Yom Kippur is a particularly tough day for the Jewish community / those practicing any year, but especially in 2020 — a year marked by health, racial, environmental, and political injustice. A year with a mentality that is both “we must fight to preserve our rights,” as well as “we must recognize when to reflect, restore, and recover, because it’s ineffective to pour from an empty cup.” Personally I’ve struggled this year to exercise my strength and not let the burdens on top of burdens control my mental health. While I’m not ashamed that I bring my full person self forward when someone asks me how I’m doing (“faced with climate anxiety while trying to stay afloat in all aspects of my life”), I recognize how much this mindset can have on personal and community impact. While I understand it is a privilege to take the time to reflect, as well as say one of your priorities is environmental justice, I am even more thankful that I’ve found an area of interest that, while frequently makes me more upset (e.g., superficial corporate commitments, greentification, unethical “environmental” lobbying, planned obsolescence), gives me direction and purpose.

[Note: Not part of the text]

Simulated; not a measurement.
{"material": "amorphous Si₄₉La₄₆Y₅ oxynitride with 27% N", "family": "silicate, aluminate and oxynitride glasses", "design": {"Al": 0, "Mg": 0, "Sr": 0, "La": 46, "Y": 5, "Sc": 0, "Ta": 0, "Ti": 0, "nitrogen": 27}, "nominal_atomic_percent": {"Si": 19.31, "La": 18.13, "Y": 1.97, "O": 44.23, "N": 16.36}, "method": "One small cell of this glass, which a learned potential quenched from the melt. r²SCAN in the DFT code relaxed the atoms without spin, in a cell whose volume the potential had set, and HSE06 was run on the result. A gap lies between a cell's highest filled and lowest empty levels at Γ, so tail and defect states count. The formation energy is from the elements' crystals and O₂ and N₂ molecules, with no correction. The quench is many orders of magnitude faster than any real melt's, and the glass has no hydrogen or pores, so a deposited film may be denser or lighter. This composition may crystallise, unmix or lose nitrogen when it is really melted.", "check_against_measurements": "None of these values has been checked against measurements.", "atoms_in_the_cell": {"La": 15, "N": 13, "O": 36, "Si": 15, "Y": 2}, "shows_crystalline_order": false, "formation_energy_ev_per_atom": -2.828, "r2scan_gap_ev": 2.634, "hse06_gap_ev": 3.487, "relaxation": {"converged": true, "steps": 7, "energy_change_ev": -0.175, "largest_force_left_ev_per_angstrom": 0.054}, "structure_from_the_learned_potential": {"cubic_cell_side_angstrom": 10.561, "positions_angstrom": {"La": [[5.875, 3.232, 3.738], [5.111, 1.243, 10.238], [9.409, 2.526, 9.357], [1.675, 4.739, 7.587], [2.869, 7.431, 1.545], [6.014, 4.24, 7.382], [9.345, 8.526, 2.088], [0.87, 8.989, 9.418], [5.063, 8.729, 7.693], [8.283, 10.285, 5.495], [8.291, 6.574, 9.281], [0.729, 4.928, 3.618], [1.331, 1.917, 5.215], [5.404, 9.406, 3.686], [1.989, 8.748, 5.329]], "N": [[4.307, 0.974, 7.961], [7.004, 5.058, 2.313], [3.286, 9.241, 2.982], [1.772, 5.235, 1.149], [6.87, 7.464, 0.899], [10.373, 7.138, 0.055], [0.356, 2.019, 0.608], [6.537, 10.411, 1.469], [3.865, 4.266, 2.855], [8.265, 2.505, 1.623], [4.611, 5.609, 0.543], [3.279, 2.937, 0.306], [9.263, 0.298, 2.381]], "O": [[5.782, 5.235, 5.372], [1.133, 9.306, 1.388], [7.522, 9.419, 7.683], [7.809, 4.416, 10.26], [0.655, 6.846, 6.961], [0.121, 2.622, 3.27], [7.645, 8.421, 3.975], [3.926, 4.867, 8.476], [0.052, 4.693, 9.475], [2.491, 1.009, 1.905], [2.468, 4.389, 5.471], [6.914, 1.069, 3.686], [1.689, 2.098, 7.667], [2.025, 6.859, 3.746], [10.063, 8.813, 5.881], [8.085, 3.955, 4.833], [5.729, 10.339, 5.936], [9.376, 1.718, 5.91], [10.518, 3.981, 5.955], [2.38, 0.661, 9.844], [2.139, 9.942, 7.597], [9.797, 6.567, 4.531], [5.82, 6.543, 8.702], [7.365, 1.096, 9.234], [9.751, 0.037, 8.756], [5.119, 6.956, 2.892], [3.288, 7.343, 9.381], [4.085, 7.817, 5.775], [5.52, 2.453, 5.995], [8.105, 9.202, 10.176], [5.371, 9.398, 9.972], [3.449, 0.864, 5.313], [9.667, 4.892, 1.477], [1.064, 10.418, 3.893], [8.311, 3.604, 7.457], [8.463, 6.7, 6.755]], "Si": [[5.917, 6.229, 1.618], [3.334, 4.369, 1.246], [8.11, 4.226, 1.305], [4.735, 1.053, 6.294], [8.16, 10.267, 8.893], [2.031, 1.815, 0.542], [9.965, 1.856, 2.015], [9.026, 3.324, 5.994], [6.607, 9.057, 0.422], [9.875, 7.198, 6.081], [0.291, 5.505, 0.345], [1.974, 10.173, 2.551], [7.677, 0.888, 2.228], [4.38, 6.11, 9.454], [2.615, 0.857, 8.179]], "Y": [[7.549, 6.195, 4.477], [3.845, 5.84, 4.547]]}}, "structure_relaxed_by_dft": {"cubic_cell_side_angstrom": 10.561, "positions_angstrom": {"La": [[5.847, 3.221, 3.738], [5.122, 1.204, 10.283], [9.395, 2.524, 9.341], [1.661, 4.75, 7.592], [2.854, 7.413, 1.572], [5.977, 4.214, 7.396], [9.365, 8.486, 2.202], [0.89, 9.074, 9.525], [5.02, 8.746, 7.711], [8.271, 10.298, 5.536], [8.295, 6.569, 9.274], [0.756, 4.905, 3.601], [1.333, 1.941, 5.218], [5.404, 9.375, 3.715], [2.028, 8.777, 5.284]], "N": [[4.322, 0.983, 7.976], [6.961, 5.035, 2.306], [3.272, 9.231, 3.004], [1.743, 5.22, 1.142], [6.855, 7.449, 0.906], [10.365, 7.143, 0.061], [0.365, 1.971, 0.596], [6.53, 10.415, 1.481], [3.795, 4.277, 2.876], [8.265, 2.49, 1.636], [4.576, 5.632, 0.551], [3.288, 2.967, 0.274], [9.256, 0.272, 2.394]], "O": [[5.769, 5.214, 5.394], [1.147, 9.351, 1.388], [7.535, 9.344, 7.73], [7.751, 4.383, 10.261], [0.727, 6.82, 6.737], [0.119, 2.601, 3.246], [7.646, 8.408, 3.981], [3.919, 4.913, 8.462], [10.539, 4.71, 9.476], [2.572, 1.025, 1.88], [2.465, 4.351, 5.493], [6.909, 1.054, 3.708], [1.687, 2.089, 7.679], [2.011, 6.862, 3.759], [10.062, 8.813, 5.727], [8.08, 3.954, 4.825], [5.771, 10.356, 5.975], [9.343, 1.742, 5.952], [10.505, 3.994, 5.948], [2.419, 0.672, 9.857], [2.164, 9.936, 7.639], [9.763, 6.582, 4.394], [5.835, 6.552, 8.708], [7.378, 1.063, 9.236], [9.74, 0.009, 8.746], [5.115, 6.943, 2.914], [3.321, 7.381, 9.359], [4.151, 7.884, 5.719], [5.521, 2.445, 5.988], [8.122, 9.194, 10.22], [5.392, 9.396, 9.984], [3.459, 0.839, 5.354], [9.631, 4.889, 1.472], [1.092, 10.487, 3.864], [8.301, 3.666, 7.464], [8.527, 6.703, 6.676]], "Si": [[5.891, 6.223, 1.625], [3.315, 4.375, 1.252], [8.087, 4.218, 1.307], [4.756, 1.049, 6.311], [8.165, 10.227, 8.92], [2.052, 1.838, 0.538], [9.965, 1.826, 2.003], [9.011, 3.351, 6.003], [6.62, 9.052, 0.445], [9.907, 7.2, 5.952], [0.264, 5.499, 0.347], [2.012, 10.209, 2.541], [7.673, 0.868, 2.259], [4.389, 6.135, 9.451], [2.628, 0.864, 8.19]], "Y": [[7.535, 6.182, 4.476], [3.829, 5.856, 4.576]]}}, "run_times": ["a learned potential's quench at 7 K/ps in LAMMPS, 4 melts to a run, 4 runs (401 atoms): 3,003 to 3,776 s each on 4 vCPUs (AMD EPYC).", "a learned potential's quench of 6 small cells in LAMMPS (81 atoms): 211 s on 4 vCPUs (AMD EPYC).", "r²SCAN relaxation, 6 runs (79 to 81 atoms): 29 to 181 s each on 16 vCPUs (AMD EPYC, Intel Xeon).", "r²SCAN single point, 6 runs (79 to 81 atoms): 7 to 12 s each on 16 vCPUs (AMD EPYC).", "HSE06 single point, 6 runs (79 to 81 atoms): 15 to 36 s each on 16 vCPUs (AMD EPYC)."]}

I am fortunate to be able to take today off. I spent much of the morning streaming Yom Kippur services, trying to take in everything they were saying and chanting. I’d be lying if I said I felt a deeper connection this morning to myself, to others, to the world. I struggled to, while unrealistically, feel like I’d overcome a great feat or reached a level synonymous with self actualization to be able to repent for my sins, reflect, and move forward to create change. When the morning services wrapped, and I headed out to walk, sit in the park, and read, I was pleased to see my copy of All We Can Save had arrived ahead of its anticipated delivery — a book I have been so excited to read, a collection of powerful essays from women at the forefront of the climate movement.

Immediately I dove in, hopeful that I could put my cynicism aside and feel moved by a book with a mission of amplifying underrepresented voices in climate justice and carving a path of knowledge and tangible action. While I’m only a few chapters in (so far), there are already a couple quotes that have spoken to me and the democratizing nature of this work.

(1) Equity is not secondary to survive. It is survival. So often with past conversations about feminism or racial justice, there is this negative energy that in order to uplift a certain group or entity, others will suffer. We should recognize that’s it’s quite the opposite (and rather the starting issue for why we are fighting for equity).

(2) You don’t have to know the details of the science to be part of the solution. And if you wait until you know everything, it’ll be too late. We live in a click-happy, cancel culture world, where people are sometimes afraid to speak up or averse to action because they don’t feel “woke” or well-versed enough on the topic to partake. Climate change isn’t discriminatory, but the people behind the actions, or lack thereof, are, and thus we need to continue to educate and conventionalize environmental justice and equity.

While I have always been passionate about the planet, the real urgency for environmental change has motivated me to continue researching, sharing, making small life changes, and contextualizing the issue and encouraging others do to the same. I am inspired by the great justice warriors of our past and present, and I am empowered to continue contributing to the culture shift we so dearly need in order to sufficiently take care of our Earth — as the support should always go both ways.